**REQUIRED ACTION**
Using the bug report on ovnkube-node memory, answer these questions briefly.
1. How many nodes does the baremetal cluster have?
2. Which OCP version is listed for the selected component?
3. What value does "Mem usage (KB)" show in the stats printed after "CACHE FLUSHED"?

Created attachment 1842645 [details] Logs and ovn-appctl out Description of problem: On a 4.10 nightly baremetal cluster(500 node), ovnkube-node pod is consuming a reasonable memory while running a cluster density workload(30 pods per node) but it is not returning the memory to pool after deleting the test pods. ovn-controller container seems to be holding up it up forever until we restart them manually. Version-Release number of selected component (if applicable): OCP - 4.10.0-0.nightly-2021-10-21-105053 [kni@e16-h12-b02-fc640 ~]$ oc rsh -c ovn-controller ovnkube-node-v4prw sh-4.4# rpm -qa | grep ovn ovn21.09-central-21.09.0-25.el8fdp.x86_64 ovn21.09-vtep-21.09.0-25.el8fdp.x86_64 ovn21.09-21.09.0-25.el8fdp.x86_64 ovn21.09-host-21.09.0-25.el8fdp.x86_64 How reproducible: Often Reproducible on baremetal cluster. Steps to Reproduce: 1. Deploy a healthy cluster 2. Run a pod creation workload(30 pods per node) and watch the memory grows during workload 3. After deleting them, ovnkube-node is not releasing the memory back to the pool. Actual results: ovnkube-node does not release the memory forever until you restart them Expected results: Expecting it to release gradually as it used to do before Additional info:
[root@worker417-r640 ~]# ovn-appctl -t ovn-controller lflow-cache/show-stats Enabled: true high-watermark : 46699 total : 32557 cache-conj-id : 0 cache-expr : 23326 cache-matches : 9231 trim count : 2 Mem usage (KB) : 93930 [root@worker417-r640 ~]# ovn-appctl -t ovn-controller lflow-cache/flush -> CACHE FLUSHED [root@worker417-r640 ~]# [root@worker417-r640 ~]# [root@worker417-r640 ~]# ovn-appctl -t ovn-controller lflow-cache/show-stats Enabled: true high-watermark : 16546 total : 16546 cache-conj-id : 0 cache-expr : 12052 cache-matches : 4494 trim count : 3 Mem usage (KB) : 46946 Maybe the cache didn't fall below the watermark enough and thus it didn't trigger the automatic trim?

**STORED DATA**
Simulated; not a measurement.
{"formula": "Ba2TaN3", "space_group": "Cmce", "property": "infrared spectrum", "method": {"name": "r²SCAN, from the harmonic vibrations at Γ and the Born charges", "program": "dft", "known_error": "In our tests of r²SCAN on 200 measured infrared and Raman lines of 41 crystals, half of the frequencies were within 1.6% and nine in ten within 7%, soft ones worst, but no intensity was compared with a measurement."}, "notes": ["By symmetry, the optical modes are 11Ag + 7B1g + 6B2g + 12B3g, seen in Raman spectra alone; 11B1u + 10B2u + 6B3u, seen in infrared spectra alone; and 6Au, seen in neither.", "Only a few kinds of bond are examined in naming a mode's motion, so it may also stretch others.", "The lines are at their harmonic, transverse frequencies, and a negative one is imaginary. Stability away from Γ wasn't calculated. Intensities are areas, averaged over directions and for a mole of the formula as it's written. A relative one has the largest as 100, and is null where symmetry forbids the line. Brackets give the direction of the field that is absorbed. Only the main shares of the kinetic energy are given.", "The values leave out spin–orbit coupling.", "The remaining notes are on the crystal's structure and ground state.", "One of its competing phases is an azide, and r²SCAN makes azides too stable beside N₂. So an azide can seem stable though the real one would release energy by giving off N₂.", "The gap in r²SCAN is typically 20 to 30% too narrow, by our tests."], "caution": "Some of these results are doubtful; see the notes after them.", "values": {"infrared_active_lines": 27, "strongest_line_cm-1": null, "as_calculated_for_the_unstable_structure": {"strongest_line_cm-1": 676, "its_intensity_km_per_mol": 1745, "total_intensity_km_per_mol": 7322, "highest_polar_longitudinal_frequency_cm-1": 975, "lines": [{"frequency_cm-1": -71, "symmetry": "B2g", "relative_intensity": null, "raman_active": true, "kinetic_energy": "N 75%, Ta 16%"}, {"frequency_cm-1": -52, "symmetry": "Au", "relative_intensity": null, "raman_active": false, "kinetic_energy": "N 59%, Ba 21%, Ta 20%"}, {"frequency_cm-1": 27, "symmetry": "B3u (∥ a)", "relative_intensity": 15, "raman_active": false, "kinetic_energy": "Ba 51%, N 27%, Ta 22%"}, {"frequency_cm-1": 28, "symmetry": "B1g", "relative_intensity": null, "raman_active": true, "kinetic_energy": "Ba 92%"}, {"frequency_cm-1": 38, "symmetry": "B1g", "relative_intensity": null, "raman_active": true, "kinetic_energy": "Ba 47%, Ta 37%, N 15%"}, {"frequency_cm-1": 48, "symmetry": "Au", "relative_intensity": null, "raman_active": false, "kinetic_energy": "Ba 97%"}, {"frequency_cm-1": 52, "symmetry": "B2g", "relative_intensity": null, "raman_active": true, "kinetic_energy": "Ba 95%"}, {"frequency_cm-1": 53, "symmetry": "B1u (∥ c)", "relative_intensity": 0, "raman_active": false, "kinetic_energy": "Ba 77%, Ta 18%"}, {"frequency_cm-1": 55, "symmetry": "Ag", "relative_intensity": null, "raman_active": true, "kinetic_energy": "Ta 48%, Ba 41%"}, {"frequency_cm-1": 59, "symmetry": "Ag", "relative_intensity": null, "raman_active": true, "kinetic_energy": "Ba 82%"}, {"frequency_cm-1": 70, "symmetry": "B3g", "relative_intensity": null, "raman_active": true, "kinetic_energy": "Ba 93%"}, {"frequency_cm-1": 74, "symmetry": "B3u (∥ a)", "relative_intensity": 4, "raman_active": false, "kinetic_energy": "Ba 60%, N 39%"}, {"frequency_cm-1": 77, "symmetry": "B1u (∥ c)", "relative_intensity": 4, "raman_active": false, "kinetic_energy": "Ba 87%"}, {"frequency_cm-1": 77, "symmetry": "B2u (∥ b)", "relative_intensity": 1, "raman_active": false, "kinetic_energy": "Ba 89%"}, {"frequency_cm-1": 86, "symmetry": "B2u (∥ b)", "relative_intensity": 0, "raman_active": false, "kinetic_energy": "Ba 74%"}, {"frequency_cm-1": 94, "symmetry": "B3g", "relative_intensity": null, "raman_active": true, "kinetic_energy": "Ba 54%, Ta 41%"}, {"frequency_cm-1": 97, "symmetry": "B2g", "relative_intensity": null, "raman_active": true, "kinetic_energy": "Ba 92%"}, {"frequency_cm-1": 98, "symmetry": "B1g", "relative_intensity": null, "raman_active": true, "kinetic_energy": "Ba 44%, Ta 39%, N 17%"}, {"frequency_cm-1": 101, "symmetry": "B3g", "relative_intensity": null, "raman_active": true, "kinetic_energy": "Ba 95%"}, {"frequency_cm-1": 109, "symmetry": "Ag", "relative_intensity": null, "raman_active": true, "kinetic_energy": "Ba 97%"}, {"frequency_cm-1": 110, "symmetry": "B1u (∥ c)", "relative_intensity": 0, "raman_active": false, "kinetic_energy": "Ba 98%"}, {"frequency_cm-1": 111, "symmetry": "Au", "relative_intensity": null, "raman_active": false, "kinetic_energy": "Ba 73%, N 18%"}, {"frequency_cm-1": 114, "symmetry": "B2u (∥ b)", "relative_intensity": 4, "raman_active": false, "kinetic_energy": "Ba 78%, Ta 17%"}, {"frequency_cm-1": 114, "symmetry": "Ag", "relative_intensity": null, "raman_active": true, "kinetic_energy": "Ba 85%"}, {"frequency_cm-1": 116, "symmetry": "B3g", "relative_intensity": null, "raman_active": true, "kinetic_energy": "Ba 73%, Ta 22%"}, {"frequency_cm-1": 119, "symmetry": "B2u (∥ b)", "relative_intensity": 6, "raman_active": false, "kinetic_energy": "Ba 76%, Ta 18%"}, {"frequency_cm-1": 134, "symmetry": "B1u (∥ c)", "relative_intensity": 2, "raman_active": false, "kinetic_energy": "Ta 59%, Ba 26%, N 15%"}, {"frequency_cm-1": 136, "symmetry": "B3g", "relative_intensity": null, "raman_active": true, "kinetic_energy": "Ta 46%, Ba 44%"}, {"frequency_cm-1": 139, "symmetry": "Ag", "relative_intensity": null, "raman_active": true, "kinetic_energy": "Ba 75%, Ta 21%"}, {"frequency_cm-1": 142, "symmetry": "B1u (∥ c)", "relative_intensity": 9, "raman_active": false, "kinetic_energy": "Ba 56%, Ta 33%"}, {"frequency_cm-1": 142, "symmetry": "B3u (∥ a)", "relative_intensity": 0, "raman_active": false, "kinetic_energy": "N 53%, Ba 27%, Ta 20%"}, {"frequency_cm-1": 151, "symmetry": "B3g", "relative_intensity": null, "raman_active": true, "kinetic_energy": "Ta 53%, Ba 38%"}, {"frequency_cm-1": 170, "symmetry": "Ag", "relative_intensity": null, "raman_active": true, "kinetic_energy": "Ta 54%, N 29%, Ba 17%"}, {"frequency_cm-1": 174, "symmetry": "B1g", "relative_intensity": null, "raman_active": true, "kinetic_energy": "N 88%"}, {"frequency_cm-1": 179, "symmetry": "Au", "relative_intensity": null, "raman_active": false, "kinetic_energy": "N 90%"}, {"frequency_cm-1": 185, "symmetry": "B2u (∥ b)", "relative_intensity": 3, "raman_active": false, "kinetic_energy": "Ta 45%, N 30%, Ba 25%"}, {"frequency_cm-1": 203, "symmetry": "B1g", "relative_intensity": null, "raman_active": true, "kinetic_energy": "N 94%"}, {"frequency_cm-1": 206, "symmetry": "B2g", "relative_intensity": null, "raman_active": true, "kinetic_energy": "N 62%, Ta 37%"}, {"frequency_cm-1": 233, "symmetry": "B3u (∥ a)", "relative_intensity": 2, "raman_active": false, "kinetic_energy": "N 91%"}, {"frequency_cm-1": 234, "symmetry": "B2u (∥ b)", "relative_intensity": 6, "raman_active": false, "kinetic_energy": "N 67%, Ta 33%"}, {"frequency_cm-1": 236, "symmetry": "Ag", "relative_intensity": null, "raman_active": true, "kinetic_energy": "N 78%, Ta 19%"}, {"frequency_cm-1": 258, "symmetry": "B3g", "relative_intensity": null, "raman_active": true, "kinetic_energy": "N 94%"}, {"frequency_cm-1": 268, "symmetry": "B1u (∥ c)", "relative_intensity": 0, "raman_active": false, "kinetic_energy": "N 88%"}, {"frequency_cm-1": 281, "symmetry": "B3u (∥ a)", "relative_intensity": 18, "raman_active": false, "kinetic_energy": "N 87%"}, {"frequency_cm-1": 284, "symmetry": "Au", "relative_intensity": null, "raman_active": false, "kinetic_energy": "Ta 50%, N 48%"}, {"frequency_cm-1": 302, "symmetry": "B2g", "relative_intensity": null, "raman_active": true, "kinetic_energy": "N 72%, Ta 25%"}, {"frequency_cm-1": 307, "symmetry": "B1g", "relative_intensity": null, "raman_active": true, "kinetic_energy": "N 88%"}, {"frequency_cm-1": 312, "symmetry": "B1u (∥ c)", "relative_intensity": 20, "raman_active": false, "kinetic_energy": "N 87%"}, {"frequency_cm-1": 336, "symmetry": "B3g", "relative_intensity": null, "raman_active": true, "kinetic_energy": "N 95%"}, {"frequency_cm-1": 347, "symmetry": "B2u (∥ b)", "relative_intensity": 0, "raman_active": false, "kinetic_energy": "N 97%"}, {"frequency_cm-1": 360, "symmetry": "Ag", "relative_intensity": null, "raman_active": true, "kinetic_energy": "N 96%"}, {"frequency_cm-1": 370, "symmetry": "Au", "relative_intensity": null, "raman_active": false, "kinetic_energy": "N 83%, Ta 16%"}, {"frequency_cm-1": 371, "symmetry": "B2g", "relative_intensity": null, "raman_active": true, "kinetic_energy": "N 80%, Ta 20%"}, {"frequency_cm-1": 376, "symmetry": "B3g", "relative_intensity": null, "raman_active": true, "kinetic_energy": "N 98%"}, {"frequency_cm-1": 387, "symmetry": "Ag", "relative_intensity": null, "raman_active": true, "kinetic_energy": "N 80%, Ta 19%"}, {"frequency_cm-1": 395, "symmetry": "B1u (∥ c)", "relative_intensity": 0, "raman_active": false, "kinetic_energy": "N 98%"}, {"frequency_cm-1": 403, "symmetry": "B2u (∥ b)", "relative_intensity": 13, "raman_active": false, "kinetic_energy": "N 83%, Ta 16%"}, {"frequency_cm-1": 647, "symmetry": "Ag", "relative_intensity": null, "raman_active": true, "kinetic_energy": "N 90%", "motion": "stretches Ta–N"}, {"frequency_cm-1": 662, "symmetry": "B1u (∥ c)", "relative_intensity": 20, "raman_active": false, "kinetic_energy": "N 90%", "motion": "stretches Ta–N"}, {"frequency_cm-1": 664, "symmetry": "B3g", "relative_intensity": null, "raman_active": true, "kinetic_energy": "N 90%", "motion": "stretches Ta–N"}, {"frequency_cm-1": 676, "symmetry": "B2u (∥ b)", "relative_intensity": 100, "raman_active": false, "kinetic_energy": "N 91%", "motion": "stretches Ta–N"}, {"frequency_cm-1": 684, "symmetry": "B1u (∥ c)", "relative_intensity": 86, "raman_active": false, "kinetic_energy": "N 93%", "motion": "stretches Ta–N"}, {"frequency_cm-1": 747, "symmetry": "B3g", "relative_intensity": null, "raman_active": true, "kinetic_energy": "N 93%", "motion": "stretches Ta–N"}, {"frequency_cm-1": 769, "symmetry": "B1g", "relative_intensity": null, "raman_active": true, "kinetic_energy": "N 95%", "motion": "stretches Ta–N"}, {"frequency_cm-1": 769, "symmetry": "B3u (∥ a)", "relative_intensity": 98, "raman_active": false, "kinetic_energy": "N 95%", "motion": "stretches Ta–N"}, {"frequency_cm-1": 789, "symmetry": "Ag", "relative_intensity": null, "raman_active": true, "kinetic_energy": "N 97%", "motion": "stretches Ta–N"}, {"frequency_cm-1": 799, "symmetry": "B2u (∥ b)", "relative_intensity": 0, "raman_active": false, "kinetic_energy": "N 96%", "motion": "stretches Ta–N"}, {"frequency_cm-1": 967, "symmetry": "B1u (∥ c)", "relative_intensity": 9, "raman_active": false, "kinetic_energy": "N 99%", "motion": "stretches Ta–N"}, {"frequency_cm-1": 975, "symmetry": "B3g", "relative_intensity": null, "raman_active": true, "kinetic_energy": "N 99%", "motion": "stretches Ta–N"}]}}, "structure": {"cell": {"a": 6.17, "b": 11.915, "c": 13.298}, "sites": [["Ba", "8f", 0, 0.0541, 0.1401], ["Ba", "8f", 0, 0.1346, 0.5777], ["Ta", "8f", 0, 0.2474, 0.3351], ["N", "8e", 0.25, 0.2846, 0.25], ["N", "8f", 0, 0.0909, 0.3701], ["N", "8f", 0, 0.1579, 0.9514]], "relaxed_in": "r²SCAN", "starting_structure": "a guess, made by putting other elements into another crystal's structure, and relaxing or resizing it with learned potentials"}, "ground_state": {"method": "r²SCAN", "program": "dft", "energy_above_hull_meV_per_atom": 0, "magnetic_order": "none"}, "notes_on_the_results": {"notes": ["The second strongest line, at 769 cm⁻¹, is 98% as strong as the strongest, so a small error could make them change places. No line or strength counts as a value, since the structure is unstable.", "The Born charges, as means over directions and each element's atoms, are 2.67 for Ba, 3.48 for Ta and −2.94 for N. A line's dipole needn't follow from the mean Born charges, since their principal values run from −5.71 to −1.23 for N.", "An imaginary frequency means that in r²SCAN the crystal would distort along that vibration. Moving the atoms along the vibration at 71i cm⁻¹ would lower the space group to C2/c.", "The polar mode at 27 cm⁻¹ is so soft that a small error in the forces would move it far."]}, "run_times": {"this_property": ["r²SCAN DFPT Γ-point phonons, permittivity and Born charges with their ground state (24 atoms, 30 k-points, further k-points of its own for the field's response): 2.6 min on 16 vCPUs (Intel Xeon)."]}}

**RESULT FOR THIS TASK**
1. 500
2. 4.10.0-0.nightly-2021-10-21-105053
3. 46946